After taking disastrous exams in college, you could usually hear someone say, "Well, it's not the end of the world, just the end of a career." While I haven't taken any disastrous exams, I am at the end of a career. I'm off today due to Texas Independence Day, but tomorrow I will officially tender my letter of resignation with my intent to retire on March 31st. I haven't shed any tears typing up the letter, though I'm sure some will come before I leave, but it's a scary, exciting thing to do, especially in this economy.
25 years ago, my wife and I left our jobs, home and her family in Kentucky to move to Texas and hopefully find a job. We had no prospects or opportunities except to move in with my parents in Odessa, Texas. They were kind enough to let us stay with them for 4 months until I got the job I had hoped I would get with the State of Texas. Though I've had disagreements and disappointments with my time, it's been good, or maybe better to say it's been good for me.

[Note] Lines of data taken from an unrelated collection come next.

{"formula": "AlInB4N6", "sg": "No. 156", "case": "Al-site Pb, site fraction 1/4", "xc": "r2SCAN+rVV10", "remark": "doubtful", "total magnetic moment per cell [μB]": 0.125, "max. atomic spin moment ms [μB]": 0.096}
{"formula": "Zn2TiO4", "sg": "P4322", "case": "B substituting for Zn (4-fold site), 1 in 8", "xc": "r²SCAN", "total magnetic moment per cell [μB]": 1, "max. atomic spin moment ms [μB]": 0.246}
{"formula": "cristobalite-type PNO", "sg": "No. 24", "case": "neutral P vacancy, 48-atom simulation cell", "xc": "GAM", "total magnetic moment per cell [μB]": 1, "max. atomic spin moment ms [μB]": 0.298}
{"formula": "X2-Y2SiO5", "sg": "C2/c", "case": "Sr substituting for Y (6-fold site), 1 in 8", "xc": "MS0", "total magnetic moment per cell [μB]": 1, "max. atomic spin moment ms [μB]": 0.471}
{"formula": "cesium lead fluoride (CsPb2F5)", "sg": "No. 139", "case": "F-site O (4-fold site), site fraction 1/20", "xc": "HSE", "remark": "doubtful", "total magnetic moment per cell [μB]": 0.000, "max. atomic spin moment ms [μB]": 0.000}
{"formula": "nickel silicide (Ni5Si)", "sg": "No. 65", "case": "neutral Ni vacancy (site 2 of 3), 36-atom simulation cell", "xc": "HSEsol", "remark": "doubtful", "total magnetic moment per cell [μB]": 17.2}
{"formula": "wolframite-type nickel molybdate", "sg": "No. 13", "case": "Ni-site P, site fraction 1/4", "xc": "GAM", "remark": "not the ground state; doubtful", "total magnetic moment per cell [μB]": 5, "max. atomic spin moment ms [μB]": 1.442}
{"formula": "scandium gallium oxide (ScGaO3)", "sg": "No. 146", "case": "Sc-site Ti (site 1 of 2), site fraction 1/8", "xc": "r2SCAN+D3(BJ)-ATM", "total magnetic moment per cell [μB]": 1, "max. atomic spin moment ms [μB]": 0.652}
{"formula": "wurtzite-derived Mg2PN3", "case": "Mg-site Sb, 6.25% Sb doping", "xc": "GGA-PBEsol", "total magnetic moment per cell [μB]": 1, "max. atomic spin moment ms [μB]": 0.179}
{"formula": "Mg5ZnO6", "sg": "P-3m1", "case": "neutral Mg vacancy (site 2 of 3), 48-atom cell", "xc": "r2SCAN+D4", "remark": "doubtful: the moment doesn't fit the electron count, so bands are partly filled on this k-mesh", "total magnetic moment per cell [μB]": 1.85, "max. atomic spin moment ms [μB]": 0.280}
{"formula": "calcium iridium oxide (Ca4IrO6)", "sg": "No. 167", "case": "O-site F, site fraction 1/24", "xc": "r²SCAN", "total magnetic moment per cell [μB]": 3, "max. atomic spin moment ms [μB]": 0.480}
{"formula": "B4PAsSb2", "sg": "R3m", "case": "neutral Sb vacancy (site 2 of 2), 32-atom cell", "xc": "r²SCAN", "total magnetic moment per cell [μB]": 1}
{"formula": "lithium aluminum sulfide (Li5AlS4)", "sg": "No. 11", "case": "Al-site Ge, site fraction 1/4", "xc": "GGA-PBEsol", "total magnetic moment per cell [μB]": 1, "max. atomic spin moment ms [μB]": 0.190}
{"formula": "L21 InCu2Ce", "case": "neutral In vacancy, 32-atom simulation cell", "xc": "GGA-PBEsol", "remark": "doubtful", "total magnetic moment per cell [μB]": 2.409}
{"formula": "SnHf3SSe7", "sg": "No. 156", "case": "neutral Se vacancy (site 5 of 7), 36-atom simulation cell", "xc": "r2SCAN+D3(BJ)", "remark": "doubtful: the moment doesn't fit the electron count, so bands are partly filled on this k-mesh", "total magnetic moment per cell [μB]": 1.624, "max. atomic spin moment ms [μB]": 0.250}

Now, at 53 years old, I find myself facing unemployment while I endeavor to start over again, yet, as Joseph Smith said, "I am calm as a summer's morn." Sure, I know that John D. Lee spoke those word before he was executed, but I feel the same peace I did 25 years ago as I faced the then unknown. I am confident as I trust in the Lord, that He knows exactly what I will be doing in the future, just as He always has, and will watch over me.